Last two US states hold Democratic primaries as Clinton camp denies she will concede.

Bill Clinton and Hillary Clinton
There is speculation that Clinton will drop out of the race after Tuesday's contests [AFP]
However The Associated Press news agency says Obama already has enough combined pledged delegates and superdelegates to clinch the nomination.
 
The AP’s tally includes delegates whose endorsements have not yet been publicly declared.
 
As voters went to the polls, AP also reported that Clinton, the New York senator, was to acknowledge after the primaries that Obama had won enough delegates for the nomination.
 

Clinton’s campaign on Tuesday swiftly denied the reports, with Terry McAuliffe, Clinton’s campaign manager, telling CNN the reports were “absolutely not” true.

 
AP later reported that Clinton had said in a conference call with other New York politicians that she was open to a vice-presidential nomination with Obama, one of the call’s participants told the news agency, if it was felt it would help the Democrats in the November presidential election.
 
But Maria Cardona, Clinton’s national campaign spokeswoman, told Al Jazeera both claims were untrue, and said the New York senator felt she owed it to her supporters “to fight until the very end”.
 
“She is not going to concede tonight … Obama does not have the numbers and until someone has that magic number she is going to continue to press her case,” she said.
 
Numbers crunch
 
The news came as Jimmy Carter, the former US president and a senior Democrat “superdelegate,” said on Tuesday that he would endorse Obama, a huge boost for the Illinois senator.
 
A total of 12 superdelegates have endorsed Obama on Tuesday.
 
Meanwhile, a total of 31 delegates are at stake in Montana and South Dakota. 
 
Results are expected from Montana sometime after 9pm local time (02:00 GMT) when polls close and from South Dakota, which covers two time zones, from after 7pm (00:00 GMT) and 8pm (01:00 GMT). 
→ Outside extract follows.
Calculated properties

With r2SCAN meta-GGA, we obtain for hexagonal ScHfPt4Al2 (P-6m2) (remark: metallic, and in good metals electrons carry most of the heat) a bulk-to-shear modulus ratio of 2.89, a longitudinal sound velocity of 4.50 km s⁻¹, a speed of sound (transverse waves) of 2.19 km s⁻¹, an average acoustic velocity of 2.46 km s⁻¹, a θ_D of 285 K and a minimum phonon thermal conductivity of 0.75 W/m·K. With r2SCAN meta-GGA, we obtain for monoclinic PaMo2O8 (Cm) an average volume per atom of 17.3 Å^3/atom. With r²SCAN shifted to the HSE06 gap, we obtain for monoclinic Na2Sr3CeO6 (C2/m) a n_b(589 nm) of 1.86, a refractive index n for 589 nm light polarised nearly normal to the b–c plane of 1.87 and a refractive index (589 nm, 4° from c) of 1.91. Calculations on triclinic C12H12N2O8U (P-1) with r²SCAN+rVV10 yield a hull distance of 179 meV per atom, an energy of cohesion of 5.26 eV atom⁻¹, a crystallographic density D_x of 2.69 g cm⁻³ and a ΔE_f with SOC of -0.718 eV atom⁻¹. Calculations on tetragonal YHfCo2 (P4/mmm) with r2SCAN meta-GGA yield a reflectance at 450 nm of 45 %, a reflectance at 550 nm of 46 %, a reflectance at 633 nm of 46 % and a reflectance at 650 nm of 46 %. Calculations on tetragonal Pt2NiIn (I4/mmm) with r2SCAN meta-GGA yield an imaginary part of the dielectric constant due to interband transitions at 3 eV of 11 and an imaginary part of the dielectric constant due to interband transitions at 5 eV of 6.3. Calculations on VAu (C2/m) with r2SCAN meta-GGA yield a stiffness matrix element C44 of 46.3 GPa, a stiffness matrix element C55 of 56.0 GPa, a stiffness matrix element C66 of 65.1 GPa, a stiffness matrix element C15 of -0.8 GPa, a stiffness matrix element C25 of -2.4 GPa and a stiffness matrix element C35 of -5.9 GPa. Calculations on monoclinic Zr5O2 (C2/c) with r2SCAN meta-GGA yield an average atomic basin volume of zirconium from Bader analysis of 19.8 Å³ and an average atomic basin volume of oxygen from Bader analysis of 10.3 Å³. With r2SCAN meta-GGA, we obtain for Nb5Ge3B (P63/mcm) an occupation n_2p per B atom of 2.3 and an E_F-referenced center of mass of the occupied B 2p partial DOS of -3.59 eV. With r2SCAN meta-GGA, we obtain for hexagonal Nb2Cu3Al (P6_3/mmc) (remark: metallic, and in good metals electrons carry most of the heat) a bulk-to-shear modulus ratio of 2.18, a longitudinal sound velocity of 5.95 km s⁻¹, a speed of sound (transverse waves) of 3.17 km s⁻¹, an average acoustic velocity of 3.55 km s⁻¹, a θ_D of 438 K and a minimum phonon thermal conductivity of 1.2 W/m·K. Calculations on tetragonal YCuZnAl2 (I4mm) with r2SCAN meta-GGA yield a bulk modulus of 96 GPa. With r2SCAN meta-GGA, we obtain for orthorhombic Mg5CuAg2 (Pbam) an unscreened free-carrier plasma energy ħω_p of 6.76 eV, a smallest principal Drude plasma energy ħω_p of 6.24 eV, a lowest plasmon energy of 9.67 eV, a −ε_1/ε_2 at 633 nm of 1.7, an α_s (opaque sample) of 18 % and a luminous transmittance T_lum for a 10 nm thin film of 25 %. With r2SCAN meta-GGA, we obtain for tetragonal ScPd14Ga (P4/mmm) an average volume per atom of 15.0 Å^3/atom. Calculations on tin-119 Mössbauer spectra of orthorhombic La3RhSn2 (Pnma) with r2SCAN meta-GGA yield a mean isomer shift δ with respect to CaSnO3 or SnO2 of 1.86 mm/s. With r²SCAN+rVV10, we obtain for tetragonal K5CuO2Se (P4/mmm) a shortest Cu–O bond length of 1.78 angstrom, a shortest K–O bond length of 2.60 angstrom and a shortest K–Se bond length of 3.45 angstrom. Calculations on NaZn2(HPO4)(PO4) (P-1) with r2SCAN meta-GGA yield a theoretical E_g (direct) of 4.84 eV. Calculations on orthorhombic Zr3CTe (Cmcm) with r2SCAN meta-GGA yield a Re(ε) at 633 nm of -1.2 and an ε_2 at 633 nm of 18. Calculations on orthorhombic SrAg2BSe4 (I222) with r2SCAN meta-GGA yield a Re(ε) at 633 nm of 3.5 and an ε_2 at 633 nm of 1.7. With r2SCAN meta-GGA, we obtain for tetragonal LuTiSi (P4/nmm) an average imaginary part of the interband relative permittivity (800–2500 nm) of 22. Calculations on Cs2Ag2Ni(SCN)6·2H2O (P21/c) with r²SCAN+rVV10 yield a stiffness matrix element C11 of 21.8 GPa, a stiffness matrix element C12 of 16.6 GPa, a stiffness matrix element C13 of 10.8 GPa, a stiffness matrix element C22 of 38.5 GPa, a stiffness matrix element C23 of 17.4 GPa and a stiffness matrix element C33 of 17.7 GPa. With r²SCAN+U, we obtain for triclinic NaCa3MgFeSi4O14 (P1) a total magnetic moment per atom of 0.21 Bohr magnetons per atom. Calculations on monoclinic BaCu2F8 (C2) with r2SCAN meta-GGA yield a splitting of the top two valence bands of 0.18 eV. Calculations on tetragonal RbKAu4As2 (I-4) with r²SCAN+rVV10 yield a splitting of the top two valence bands of 0.00 eV. With r²SCAN+rVV10, we obtain for rhombohedral Na4BaP2 (R-3m) a basal-plane hole effective mass of 1.8 mₑ and a hole eff. mass (c direction) of 0.59 mₑ. With r2SCAN meta-GGA, we obtain for tetragonal La2TcPt3Si4 (P-4m2) a plasma frequency ω_p of 3.40 eV, a √⟨v_F²⟩ of 4.94 ×10⁵ m/s, a product of resistivity and mean free path of 22.5 ×10⁻¹⁶ Ω m², a smallest intraband plasma frequency of 1.78 eV, a maximum plasma frequency of 3.97 eV and a resistivity × MFP along the best axis of 16.9 ×10⁻¹⁶ Ω m². With r2SCAN meta-GGA, we obtain for BaSrY4O8 (Pmc21) a heat of formation of -3.60 eV atom⁻¹. Calculations on Li3CuI4 (I-42m) with r²SCAN+rVV10 yield an I quadrupolar coupling magnitude of 217 MHz and a maximum iodine nuclear quadrupole resonance (NQR) frequency of 65.2 MHz. With r2SCAN meta-GGA, we obtain for tetragonal Ti3VPt12 (P4/mmm) a N(E_F) with SOC of 0.36 per eV per atom and a SOC-corrected cohesive energy of 5.82 eV atom⁻¹. Calculations on tetragonal Zr12TiAl3 (P4/mmm) with r2SCAN meta-GGA yield a total magnetic moment per atom of 0.00 Bohr magnetons per atom. With r²SCAN+rVV10, we obtain for tetragonal TlCm5Se8 (I-4) an occupation n_6s per Tl atom of 1.9, an occupied Tl 6s band center relative to the valence band maximum of -4.01 eV, an occupation n_6p per Tl atom of 1.1, a Cm 6d orbital occupancy per atom of 1.9, a Cm 5f orbital occupancy per atom of 7.1 and an ε_5f − E_VBM (Cm, occupied states) of -3.35 eV. Calculations on monoclinic ScSeO4 (Pc) with r²SCAN shifted to the HSE06 gap yield a refractive index at 589 nm in a direction 50° from the a axis of 1.86, a n_b(589 nm) of 1.87 and a refractive index (589 nm, 21° from c) of 1.90. Calculations on Ca3AgGa2 (Cmmm) with r2SCAN meta-GGA yield a heat of formation of -0.41 eV atom⁻¹.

About 180 superdelegates – senior party officials who can choose to back either candidate at August’s convention in the state of Denver – are still to declare their support.

However, many analysts feel that their endorsements could start to stream in once the state nominating contests are over, possibly clinching the contest for Obama.

On Tuesday, Obama also gained the endorsement of US representative James Clyburn, the highest ranking African-American in the US Congress.

 
Rob Reynolds, Al Jazeera’s Washington correspondent, said earlier on Tuesday that it does appear that, bit by bit, Obama is closing in on the Democrat nomination and by Tuesday evening, if he has enough superdelegates, he could well stand before a crowd in Montana and say he has won the nomination.
 
Clinton is due to head back to her senate seat of New York for an event on Tuesday evening, prompting speculation that she was planning to end her campaign.

Bill Clinton, her husband and former US president, also sounded as though the campaign was winding down when he spoke to voters in South Dakota.

“This may be the last day I’m ever involved in a campaign of this kind,” he said. But the former first lady said that Tuesday marked “the beginning of a new phase of the campaign”.